Gender dynamics and sex politics, rooted in the psychosexual, are defining features of giallo. Pesce uses them to bolster “Piercing”s structure, starting with its visuals. “I felt like this was a Japanese cousin to the giallo movie,” Pesce professes. “Tokyo in my head is so colorful and bright and loud and vibrant. My version of that fell in nicely in a lot of the stylistic choices that giallo filmmakers made.” Magenta hues bathe the opening scene as Reed contemplates infanticide; Jackie’s lipstick runs as red as her flat’s walls. There are the wardrobes, too, Reed’s sharp suits and impeccable hair, Jackie’s blonde bob, slick black dresses, and the fur coat she warehouses herself in—bright colors that mirror the keystones of the giallo aesthetic.
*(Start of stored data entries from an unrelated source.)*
Calculated properties

crystal	method	result
Σ7(0001) twist grain boundary in ruthenium	r²SCAN	grain-boundary energy γGB 1.18 J/m²; excess volume per unit grain boundary area 0.120 Å; specific resistance 0.615 fΩ m²
CF3COF-loss channel of F3Si–OCF2CF3	CCSD(T) (PySCF, basis: def2-TZVPD, threshold: 0.0001)	energy of reaction -0.152 eV
B hopping along Si⁰-Si¹⁺-O at a Si(001)/SiO2 interface, model B (entry 66: Si-Si 2.44 Å, Si-O-Si 167°) with charge +1	HSE06 (VASP, on a learned potential's structure, mesh: 2)	Em 1.00 eV
P for Si in plane 2 (site 1, with 3 Ge and 1 Si as neighbours) at a contact of amorphous Ni0.50(Si,Ge)0.50 on Si0.5Ge0.5, sample 4	r²SCAN	dopant-induced volume change -1.35 Å3; energy change remaining after removal of the dopant 0.0048 eV; size of the volume change retained after the dopant is taken out 0.61 Å3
First-principles data

cubic CdZn3Se4 in No. 215, H interstitial; r2SCAN with HSE06 band edges; ε(+/-) − Ev 1.62 eV; Ec − ε(+/-) 0.48 eV
monoclinic Y2(CN2)3 in No. 12, Li interstitial; r2SCAN with HSE06 band edges; no. of unpaired e⁻ (charge +1) 0.00; no. of unpaired e⁻ (charge 0) 1
triclinic Zr2MoO6 in No. 2; r2SCAN+U; ΔEf -3.17 eV/atom
ZnSe, Zn interstitial migration, ion charge: 2, path: the easiest; r2SCAN on a learned potential's paths; activation energy for migration 0.53 eV
orthorhombic ZnMoTeO6 in No. 18, substitutional Al impurity at the Zn site; DD-RSH-CAM (remark: further charges may be stable); ε(+/0) − Ev 4.00 eV; donor ionization energy (+/0) 1.02 eV
orthorhombic BaTiO3, substitutional La impurity at the Ba site; HSE (remark: further charges may be stable; By its imaginary polar vibration the perfect crystal would distort at 0 K, and these numbers are for the undistorted form); ε(+/0) − Ev 3.54 eV; donor ionization energy (+/0) 0.38 eV
PtZn2Al6 in Immm, (011) surface, ending in Al over Zn, Al and Al; r²SCAN; mean tensile surface stress (τ11 + τ22)/2 0.7 N/m
foordite SnNb2O6, (110) surface, terminated by O over Sn, a half-occupied layer of O, Nb, 2 O and O, from the bulk band edges; r²SCAN; IP 5.75 eV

But more integral to giallo than fashion and furniture is sex. “When I read the book, it was very much like Murakami doing a take on the ‘Basic Instinct’ style thriller,” he says, “the Western sort of psychosexual thriller, but transposing it into his world and Tokyo and that underbelly.” To get from there to giallo, he followed his instincts and mined giallo out of Reed’s clash with Jackie. If atmosphere isn’t a hint that not all’s right with Jackie, then watching her take off her black gloves as Reed pours her a drink should serve as the tip-off. “In every giallo movie, whoever wears the black gloves is the killer and the adversary,” Pesce says with a chuckle. The viewer meets the heavy immediately, and they may not even know it.
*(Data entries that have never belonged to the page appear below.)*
| formula | symmetry | system | theory | remark | result | measured |
|---|---|---|---|---|---|---|
| InN3Sc2 | Immm, no. 71 | - | PBEsol | - | ΔE_f -1.30 eV per atom | - |
| β-lanthanum metal | - | - | r²SCAN | - | compression modulus 23 GPa | bulk modulus 24.8 GPa (fcc) |
| Al3Ga5S2Se6 | P3m1, no. 156 | - | LDA | doubtful: it includes the strain energy of another functional's geometry | ΔE_f -0.63 eV per atom | - |
| HgZn4S5 | R3m | +2.4% shear strain between [0001] and [11-20] | PBEsol | - | mean nearest-neighbour (NN) spacing 2.336 Å; distance from sulfur to the closest atom in its first coordination shell 2.304 Å; distance from sulfur to the furthest atom in its first coordination sphere 2.503 Å | - |
| SrAg2O2 | I41/amd | - | PBEsol | doubtful: the cell is unstable against strain in DFT | C11 92.76 GPa; C12 37.98 GPa; C13 73.98 GPa; C33 222.6 GPa; C44 -77.71 GPa | - |
| HfZrSe4 | P21/m | - | SevenNet-l3i5 (machine-learned potential) | - | Hill-averaged shear modulus G_H 25.74 GPa; E_Hill 68.23 GPa; ν_H 0.325; longitudinal acoustic velocity (polycrystalline average) 3.786 km/s; speed of sound (shear waves, polycrystal) 1.927 km/s; Θ_D (elastic) 224.8 K | - |
| CoAl3 | Pm-3m | -2.4% uniaxial strain along [111] | PBEsol | - | average volume per atom 13.2 Å3/atom | - |
| indium(II) telluride (InTe) | - | 2D sheet, isotropic in-plane strain of +2% | HSE06 | - | computed minimum direct band gap 1.679 eV | - |
| bismuth antimonide (BiSb) | R3m, no. 160 | +3% axial strain in the [0001] direction | PBEsol | - | strain energy per atom 2.802 meV/atom; stress along the uniaxial loading direction (positive for tension) 0.848 GPa | - |
| CGe4Si3 | P3m1, no. 156 | - | PBEsol | - | DOS near E_F (about ±0.2 eV) 0.074 states/eV per atom | - |
| CdHg5S3Te3 | P3m1, no. 156 | - | Stillinger-Weber (force field) | - | C44 17.13 GPa; ν_H 0.346; longitudinal acoustic velocity (polycrystalline average) 3.134 km/s; speed of sound (shear waves, polycrystal) 1.521 km/s; Θ_D (elastic) 165.5 K | - |
| chalcopyrite MgSiP2 | I-42d | - | PBE | without LO-TO splitting | highest phonon wavenumber at q = 0 (without LO–TO splitting) 465 cm-1 | - |
| zirconium titanate (ZrTiO4) | P21/m, no. 11 | under 15 GPa pressure | PBE | - | electron effective mass 1.81 m₀ | - |
| GeO8PbSi2 | Pm, no. 6 | - | PET-OMAD-S+D3(BJ) (machine-learned potential) | - | Hill-averaged shear modulus G_H 125.8 GPa; E_Hill 316.9 GPa | - |
| GeO8Ti2Zr | I-4m2, no. 119 | - | PBE | - | directionally averaged hole effective mass (harmonic mean) 1.765 m₀ | - |
| TiSn2Se6 | R-3 | -0.5% biaxial strain in the (0001) plane | vdW-DF2 | - | DOS near E_F (about ±0.2 eV) 0.642 states/eV per atom; strain energy per atom 0.232 meV/atom; avg. in-plane stress (+ = tension) -0.350 GPa | - |
| GaMgMn2Ni4 | R-3m, no. 166 | - | PBEsol | - | DOS near E_F (about ±0.2 eV) 0.709 states/eV per atom; spin polarisation of the electronic states near the Fermi level -35.20 %; largest on-site spin moment 3.321 μB | - |
| CSnTeZn | I212121, no. 24 | - | WC | doubtful: it includes the strain energy of another functional's geometry | ΔE_f 0.52 eV per atom | - |
| InSbSeTe2 | R3m, no. 160 | +1.5% axial strain in the [1-100] direction | PET-OMat-S+D3(BJ) (machine-learned potential) | - | average volume per atom 28.9 Å3/atom | - |
| AlB2N3 | R-3c, no. 167 | - | rev-vdW-DF2 | without LO-TO splitting | highest phonon wavenumber at q = 0 (without LO–TO splitting) 1181 cm-1 | - |
| Cu4InGa3O8 | P-3m1 | +1% biaxial strain in the (10-10) plane | optB88-vdW | - | electron effective mass 0.47 m₀ | - |
| Ag8KLuSb4 | C2/m, no. 12 | - | PET-OMAD-S (machine-learned potential) | - | ΔE_f -0.15 eV per atom | - |
| Mg5Mn12Ga12 | I-43m | - | PBE | - | computed lowest unoccupied minus highest occupied band energy on the Brillouin-zone sampling grid (can exceed the band gap, 0 if smaller than 0.1 eV) 0.00 eV | - |
| HfS4Se2Sn2 | - | 2D sheet, isotropic in-plane strain of +2.4% | PBEsol | - | computed minimum direct band gap 1.017 eV | - |
| CeOS | F-43m, no. 216 | - | PBE+D3(BJ) | - | computed energy gap 1.11 eV | - |
| Na2Co2C3O9 | Amm2 | - | PBE+U | - | average volume per atom 13.5 Å3/atom | - |
| BiGaSn2Y2 | Amm2, no. 38 | - | PET-OMAD-S (machine-learned potential) | - | compression modulus 61 GPa | - |
| BN2Sc | P-6m2, no. 187 | - | r²SCAN+rVV10 | - | DOS near E_F (about ±0.4 eV) 0.249 states/eV per atom | - |
| Al2PSb | R3m, no. 160 | -1% (0001) biaxial strain | PBE | - | wavenumber of the lowest-lying optical phonon at the Brillouin zone centre (negative if imaginary) 73.66 cm-1 | - |
| Cu3TaTi2 | P3m1, no. 156 | under 15 GPa pressure | rSCAN | - | DOS near E_F (about ±0.2 eV) 0.884 states/eV per atom | - |
| NiCu2 | I4/mmm | - | LAK | - | avg. Fermi velocity v_F 5.346 10⁵ m/s | - |
| aluminium phosphide (AlP) | Pa-3, no. 205 | - | MACE-MPA-0 (machine-learned potential) | - | average volume per atom 19.3 Å3/atom | - |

Partly that’s because Abbott plays such a convincing psychopath, but Wasikowska, no stranger to characters burdened by psychological hang-ups (see: “Stoker” and “Maps to the Stars”), is as unassuming as Abbott is menacing. The gloves are a subtle nod to giallo tradition, but Pesce happily plays with genre conventions as he hews to them. "Piercing" turns the tables on Reed, the presumed murderer-to-be, putting ownership of those gender dynamics and sex politics in Jackie’s hands. She’s in control, unlike most women in giallo, who often find themselves stalked and killed by men: “Tenebrae,” “Blood and Black Lace,” “What Have You Done to Solange?,” “Your Vice Is a Locked Room and Only I Have the Key.” It’s a thing. (So are inordinately long titles.)
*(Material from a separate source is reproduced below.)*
Calculated properties

Calculations on Pd$_5$CoAs (space group P4/mmm) with PBEsol+DMFT yield a maximum long-time d-shell magnetic moment in the paramagnetic phase of 1.914 μ_B and a largest instantaneous d-shell magnetic moment of 2.015 μ_B.
With PBEsol+DMFT, we obtain for the (100) surface of orthorhombic AgNbSe3 (space group Cmcm) (3.5 Å film) a maximum long-time d-shell magnetic moment in the paramagnetic phase of 0.054 μ_B and a largest instantaneous d-shell magnetic moment of 1.669 μ_B.
Calculations on substitutional silicon on the arsenic site ($\mathrm{Si_{As}}$) (site 2 of 3) in Cu$_3$MnSr$_2$As$_4$ (space group P$\bar{4}$m2) (1 in every 16 substituted) with PBEsol+DMFT (remark: not the ground state) yield a maximum long-time d-shell magnetic moment in the paramagnetic phase of 3.718 μ_B and a largest instantaneous d-shell magnetic moment of 3.824 μ_B.
With PBEsol+DMFT, we obtain for InCo$_3$Sc$_2$ (space group P6$_3$/mmc) a maximum long-time d-shell magnetic moment in the paramagnetic phase of 0.401 μ_B, a largest instantaneous d-shell magnetic moment of 1.486 μ_B and a ratio of the quasiparticle effective mass to the band mass of 1.617.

Sometimes women just get stalked, as in Ercholi’s “Forbidden Photos of a Lady Above Suspicion,” but the politics of control remain the same. Not so with “Piercing.” “The beauty of the story in and of itself is that it flips all the expectations on their heads,” Pesce says. “A movie like this is set up to be, like, you meet this guy who wants to kill a prostitute, he hires a prostitute and he kills her.” But “Piercing” lets Jackie be the predator and Reed the prey, adding complexity to the tension between consent and desire that’s so essential to giallo’s spirit. “It's a movie about murder with no murder,” he laughs. For giallo purists, that might sound like a birthday party without a cake. Not that giallo formula’s never been subverted—a la Bava’s “Hatchet for the Honeymoon,” or Argento’s “Tenebrae”—but it’s uncommon practice. So the role swap makes “Piercing” unique, even empowering.
“In decades’ worth of these types of movies,” Pesce muses, “you set up a girl in the beginning of the movie who's set to be a victim and the whole movie is about proving that your male lead is the hero who's going to save her. And nah, this girl doesn't need anyone to save her. She doesn’t need any help. She’s got it all covered.” So does Pesce, hitting the giallo bases and Murakami’s book while coaxing his movie toward an identity all its own. Call “Piercing” a soup, a chowder, a mélange; Pesce’s film embraces genre history while facing forward, gruesome and tender in almost equal measure.